The electoral math today
By now we should all know that this is going to be an extremely close election. There is a significant chance that the electoral division from 2000 -- 271-267 -- could be repeated. Most of the tracking polls for most of the states are within the margin of error, though it should be noted that Zogby's state-by-state battleground polls from the past two days would give Bush 287 EV's. Nationally, Rasmussen and the Washington Post both have Kerry with small leads, while Zogby gives Bush a small lead. Only Gallup, which was thoroughly discredited in 2000 (it showed Bush with a 13-point lead on Oct. 26, 2000) has Bush up by anything more than a point or two. With undecideds likely to break heavily for Kerry, we are in for yet another squeaker. How can both candidates win?

For Kerry and for Bush, there are a handful of scenarios for easy, uncontested victory. For Bush, winning both Ohio and Florida would make it nearly impossible for Kerry to win the election. This is because due to reapportionment after the 2000 census, the Bush states from 2000 actually gained 7 EVs, and the Gore states lost 7. So even if Kerry wins all of the Gore states (and he has now been trailing consistently in Iowa and Wisconsin polls), he would lose the election 278-260. If Bush holds his 2000 states and picks off Wisconsin, Iowa, and New Mexico, all within the realm of possibility, then he wins decisively, 300-238. Bush could even lose Ohio and Wisconsin and still win 270-268. So as much as I believe the momentum is with Kerry right now, there's no getting around the fact that there's lots of ways Bush can win.

As for Sen. Kerry, he could also win the election easily and outright by winning Ohio and Florida. There is almost no scenario under which he wins those states and loses the electoral college. If he keeps the Gore 2000 states and wins Ohio and Florida, he wins 307-231. Even if he were to lose Wisconsin, Iowa, New Mexico, and Minnesota, he still wins 275-263. It would also be unlikely for Kerry to lose if he wins Florida and loses Ohio. The Gore 2000 states plus Florida equal 287, meaning he could lose Wisconsin and Iowa and still eke out a victory.
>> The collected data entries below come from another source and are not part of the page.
{"formula": "La1 Sn1 Zr2", "sg": "#63", "case": "(001) facet, thickness t = 8.8 Å", "xc": "HISS", "remark": "doubtful: it includes the strain energy of another functional's geometry", "surface energy [J/m²]": 1.52}
{"formula": "Ag1 Ca2 Mg3", "sg": "#194", "case": "(10-10) facet, thickness t = 5.3 Å", "xc": "PBEsol", "surface energy [J/m²]": 0.71}
{"formula": "Pb2 S3 Sn1", "sg": "#44", "case": "(100) facet, thickness t = 8.3 Å", "xc": "LDA", "remark": "doubtful: it includes the strain energy of another functional's geometry", "surface energy [J/m²]": 0.52}
{"formula": "Nb1 Rh3 Ti2", "sg": "#123", "case": "(110) facet, thickness t = 4.1 Å", "xc": "PET-MAD-S 1.6 (machine-learned potential)", "surface energy [J/m²]": 2.12}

Computed values

Within PET-OMAD-S (machine-learned potential), wurtzite ZnS (ε_[11-20] = +0.8%, uniaxial) is found to have a lowest optical phonon at the zone centre (negative if imaginary) of 70.57 cm⁻¹.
a-InGaZnO₄ at a low density of 5.24 g/cm³, O atom (neighbours Ga at 1.80 Å (which has 3 O), Zn at 1.93 Å (4 O), Zn at 1.95 Å (4 O); 2.88 Å from the defect) at an O vacancy holding two H (charge 0; as two H on metals; the missing O was bonded to 2 Ga and 1 Zn; nearest metals Ga at 1.7 Å, Ga at 1.9 Å, Zn at 3.4 Å, In at 3.9 Å and Ga at 4.1 Å)
functional: LAK ΔSCF on r2SCAN geometries
remark: not checked against measurements; a learned potential made the glass
ΔEB(O 1s) with respect to the pristine-film O average: -0.33 eV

In my mind, one scenario has begun to look more and more likely. Let's say the electoral map stays exactly the same as 2000, with only two exceptions. First, let's assume, as now seems likely from the polls, that New Hampshire flips for Kerry. Second, let's assume that someone in the Kerry camp has a brain and sends Bill Clinton to Arkansas, where polls now show a dead heat, for the duration of the campaign. The Gore 2000 states plus Arkansas and New Hampshire would give Kerry a most narrow victory, 270-268, assuming that Bush doesn't pick off one electoral vote from Maine. That, disastrously, would throw the college into a 269-269 tie, and send the election to the House of Representatives, which would surely give the election to Bush.

You can go play with the American Research Group's handy-dandy electoral vote calculator yourself, and create a thousand scenarios to keep you tossing and turning between now and election day. As for me, I'm ready to make a prediction. Kerry, disappointingly, is going to lose in Iowa, the state that sent him on his meteoric rise to the Democratic nomination. He is going to lose New Mexico, where not even popular Gov. Bill Richardson can save him. That will set him back in the math to 290-248 Bush. The president will almost surely find a way to keep Florida in his column as well. But huge, unprecedented turnout in Milwaukee, Philadelphia, and Minneapolis will keep the critical states of Wisconsin, Minnesota, and Pennsylvania in Kerry's column. Kerry is also going to win New Hampshire, and he's going to win Ohio, and last but not least, he's going to win Arkansas and the election, 278-260. I also predict that the popular vote will once again be within one or two million votes out of a record 115-120 million cast.